Using the post on named entity recognition, give a short answer to each of these:
1. On what day was it posted?
2. Which three Transformer models does the introduction name?
3. In which course did NER pique the writer's interest?

§ Text shown:
------------------------------------------------

Sri Hari Karthick

Posted on Jun 22

Named Entity Recognition using Bidirectional LSTM and Conditional Random Fields

#lstm #nlp #ai

Stunning image by Mick Haupt, courtesy of Unsplash

Prelude

In case you would like to directly jump into the code, here's the link to the project.

Introduction

While Long Short-Term Memory (LSTM) networks have been outpaced by cutting-edge Transformer models like BERT, BART, and T5, they still offer a competitive solution, especially when resources are limited. For students or hobbyists without access to expensive GPUs, LSTMs remain a viable and practical choice.

Thanks to their ability to handle moderately long-term dependencies, LSTMs are well-suited for various NLP tasks such as sentiment classification (e.g., labeling text as positive, neutral, or negative) and beyond. During my Accelerated Natural Language Processing course as part of my Master’s, one task in particular piqued my interest: Named Entity Recognition (NER).

------------------------------------------------

§ Data:
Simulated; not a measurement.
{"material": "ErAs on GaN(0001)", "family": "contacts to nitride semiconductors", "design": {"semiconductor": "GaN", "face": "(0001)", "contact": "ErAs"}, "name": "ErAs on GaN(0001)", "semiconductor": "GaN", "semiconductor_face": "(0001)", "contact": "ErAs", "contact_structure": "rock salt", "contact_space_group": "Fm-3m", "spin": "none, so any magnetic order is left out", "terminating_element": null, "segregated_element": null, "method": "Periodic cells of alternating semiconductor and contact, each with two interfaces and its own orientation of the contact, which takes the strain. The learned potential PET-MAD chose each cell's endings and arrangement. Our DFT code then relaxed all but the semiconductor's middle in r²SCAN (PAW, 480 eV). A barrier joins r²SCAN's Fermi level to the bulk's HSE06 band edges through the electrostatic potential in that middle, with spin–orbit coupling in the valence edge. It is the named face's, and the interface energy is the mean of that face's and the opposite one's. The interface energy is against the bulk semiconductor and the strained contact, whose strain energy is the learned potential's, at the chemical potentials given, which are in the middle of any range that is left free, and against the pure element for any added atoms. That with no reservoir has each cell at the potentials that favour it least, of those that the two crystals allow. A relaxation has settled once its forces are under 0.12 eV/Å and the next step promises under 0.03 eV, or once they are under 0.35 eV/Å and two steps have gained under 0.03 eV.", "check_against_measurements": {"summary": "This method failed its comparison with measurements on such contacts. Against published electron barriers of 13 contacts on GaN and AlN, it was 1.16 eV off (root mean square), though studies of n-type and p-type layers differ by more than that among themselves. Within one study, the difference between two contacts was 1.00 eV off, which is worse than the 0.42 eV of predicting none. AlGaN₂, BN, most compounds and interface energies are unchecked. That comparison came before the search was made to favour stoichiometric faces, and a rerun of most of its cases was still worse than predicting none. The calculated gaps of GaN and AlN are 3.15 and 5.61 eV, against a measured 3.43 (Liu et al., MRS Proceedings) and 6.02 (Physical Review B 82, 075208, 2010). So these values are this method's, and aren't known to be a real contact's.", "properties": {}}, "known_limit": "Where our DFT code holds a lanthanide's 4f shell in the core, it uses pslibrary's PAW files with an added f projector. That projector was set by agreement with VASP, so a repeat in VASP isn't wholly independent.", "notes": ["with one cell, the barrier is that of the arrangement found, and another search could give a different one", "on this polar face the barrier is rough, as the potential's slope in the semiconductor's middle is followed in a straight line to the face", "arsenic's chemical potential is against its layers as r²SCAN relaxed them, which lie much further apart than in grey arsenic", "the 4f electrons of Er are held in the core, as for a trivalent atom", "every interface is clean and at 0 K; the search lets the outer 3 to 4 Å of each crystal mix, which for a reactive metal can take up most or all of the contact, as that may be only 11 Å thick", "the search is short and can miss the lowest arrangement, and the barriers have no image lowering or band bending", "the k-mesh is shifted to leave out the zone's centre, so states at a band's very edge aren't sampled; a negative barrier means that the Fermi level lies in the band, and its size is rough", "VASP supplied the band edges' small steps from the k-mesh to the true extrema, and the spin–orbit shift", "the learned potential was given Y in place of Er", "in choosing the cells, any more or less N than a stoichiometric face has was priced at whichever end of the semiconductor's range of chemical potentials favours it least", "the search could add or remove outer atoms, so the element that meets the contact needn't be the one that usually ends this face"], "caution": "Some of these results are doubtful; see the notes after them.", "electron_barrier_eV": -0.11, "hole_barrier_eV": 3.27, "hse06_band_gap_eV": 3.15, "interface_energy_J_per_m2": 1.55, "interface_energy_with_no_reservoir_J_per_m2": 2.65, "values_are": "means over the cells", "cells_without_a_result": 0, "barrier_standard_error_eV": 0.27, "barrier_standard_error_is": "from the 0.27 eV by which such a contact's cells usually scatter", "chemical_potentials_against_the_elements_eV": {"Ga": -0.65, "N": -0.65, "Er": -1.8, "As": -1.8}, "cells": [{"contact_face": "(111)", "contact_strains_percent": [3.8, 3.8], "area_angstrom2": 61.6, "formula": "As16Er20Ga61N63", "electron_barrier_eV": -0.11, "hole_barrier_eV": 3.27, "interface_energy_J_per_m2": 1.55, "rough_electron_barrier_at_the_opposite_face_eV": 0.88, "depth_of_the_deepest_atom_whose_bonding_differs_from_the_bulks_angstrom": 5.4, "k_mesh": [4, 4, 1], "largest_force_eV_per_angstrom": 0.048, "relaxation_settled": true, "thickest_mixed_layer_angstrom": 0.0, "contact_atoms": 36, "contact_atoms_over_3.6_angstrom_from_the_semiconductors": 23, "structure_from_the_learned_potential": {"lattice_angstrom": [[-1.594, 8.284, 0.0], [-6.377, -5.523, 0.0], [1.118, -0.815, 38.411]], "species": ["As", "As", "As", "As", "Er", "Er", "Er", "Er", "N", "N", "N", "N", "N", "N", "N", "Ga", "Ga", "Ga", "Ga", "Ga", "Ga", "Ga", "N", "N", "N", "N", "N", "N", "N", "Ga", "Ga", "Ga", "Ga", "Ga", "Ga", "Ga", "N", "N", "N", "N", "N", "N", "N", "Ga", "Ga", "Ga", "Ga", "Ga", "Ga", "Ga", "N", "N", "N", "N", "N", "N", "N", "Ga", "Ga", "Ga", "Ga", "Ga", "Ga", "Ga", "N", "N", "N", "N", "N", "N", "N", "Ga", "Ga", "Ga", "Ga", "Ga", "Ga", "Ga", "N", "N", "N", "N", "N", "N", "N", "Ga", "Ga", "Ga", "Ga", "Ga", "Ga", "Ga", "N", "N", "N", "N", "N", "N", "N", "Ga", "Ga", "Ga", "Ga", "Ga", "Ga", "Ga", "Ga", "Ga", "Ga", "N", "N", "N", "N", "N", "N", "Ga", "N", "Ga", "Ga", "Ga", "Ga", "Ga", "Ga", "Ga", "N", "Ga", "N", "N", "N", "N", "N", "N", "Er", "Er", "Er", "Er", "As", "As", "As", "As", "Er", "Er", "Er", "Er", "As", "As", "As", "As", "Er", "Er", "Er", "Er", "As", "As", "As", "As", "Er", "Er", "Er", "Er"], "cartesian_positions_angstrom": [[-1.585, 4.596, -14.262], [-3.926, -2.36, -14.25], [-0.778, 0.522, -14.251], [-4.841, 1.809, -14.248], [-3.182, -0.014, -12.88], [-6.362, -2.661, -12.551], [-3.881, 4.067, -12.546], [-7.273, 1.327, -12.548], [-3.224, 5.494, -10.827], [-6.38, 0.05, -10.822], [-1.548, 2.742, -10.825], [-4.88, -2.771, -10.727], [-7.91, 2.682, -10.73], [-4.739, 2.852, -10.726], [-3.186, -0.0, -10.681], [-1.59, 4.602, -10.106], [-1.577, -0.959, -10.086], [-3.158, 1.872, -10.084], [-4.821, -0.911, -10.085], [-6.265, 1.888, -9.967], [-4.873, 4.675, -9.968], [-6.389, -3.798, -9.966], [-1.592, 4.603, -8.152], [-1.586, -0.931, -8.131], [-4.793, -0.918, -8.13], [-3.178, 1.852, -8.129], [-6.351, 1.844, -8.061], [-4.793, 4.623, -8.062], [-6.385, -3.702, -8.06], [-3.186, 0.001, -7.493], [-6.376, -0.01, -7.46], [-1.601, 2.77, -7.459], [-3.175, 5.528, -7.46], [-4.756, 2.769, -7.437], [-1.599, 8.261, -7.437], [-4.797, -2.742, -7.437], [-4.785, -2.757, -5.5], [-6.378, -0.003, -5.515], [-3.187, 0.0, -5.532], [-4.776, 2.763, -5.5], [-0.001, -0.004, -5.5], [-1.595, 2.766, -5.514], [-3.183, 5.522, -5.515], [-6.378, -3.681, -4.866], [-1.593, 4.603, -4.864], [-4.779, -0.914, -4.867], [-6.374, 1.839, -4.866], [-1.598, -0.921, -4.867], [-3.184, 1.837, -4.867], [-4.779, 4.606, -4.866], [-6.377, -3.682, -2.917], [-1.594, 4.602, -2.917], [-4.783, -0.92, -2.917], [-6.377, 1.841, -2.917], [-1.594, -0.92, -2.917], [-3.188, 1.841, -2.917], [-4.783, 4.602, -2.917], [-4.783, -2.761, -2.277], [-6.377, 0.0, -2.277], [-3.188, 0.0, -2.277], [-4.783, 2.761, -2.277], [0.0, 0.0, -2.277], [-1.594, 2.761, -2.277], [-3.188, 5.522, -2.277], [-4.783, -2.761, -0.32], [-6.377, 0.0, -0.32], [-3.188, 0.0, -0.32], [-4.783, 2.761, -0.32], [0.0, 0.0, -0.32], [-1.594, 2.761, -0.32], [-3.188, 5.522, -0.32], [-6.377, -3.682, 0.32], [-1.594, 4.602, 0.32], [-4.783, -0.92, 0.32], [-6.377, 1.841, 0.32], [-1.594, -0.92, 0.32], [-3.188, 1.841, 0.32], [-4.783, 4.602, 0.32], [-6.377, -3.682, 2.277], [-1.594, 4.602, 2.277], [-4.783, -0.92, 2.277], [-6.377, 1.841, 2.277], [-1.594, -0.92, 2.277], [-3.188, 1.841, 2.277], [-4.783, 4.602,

------------------------------------------------

§ Exercise solution:
1. Jun 22
2. BERT, BART, and T5
3. Accelerated Natural Language Processing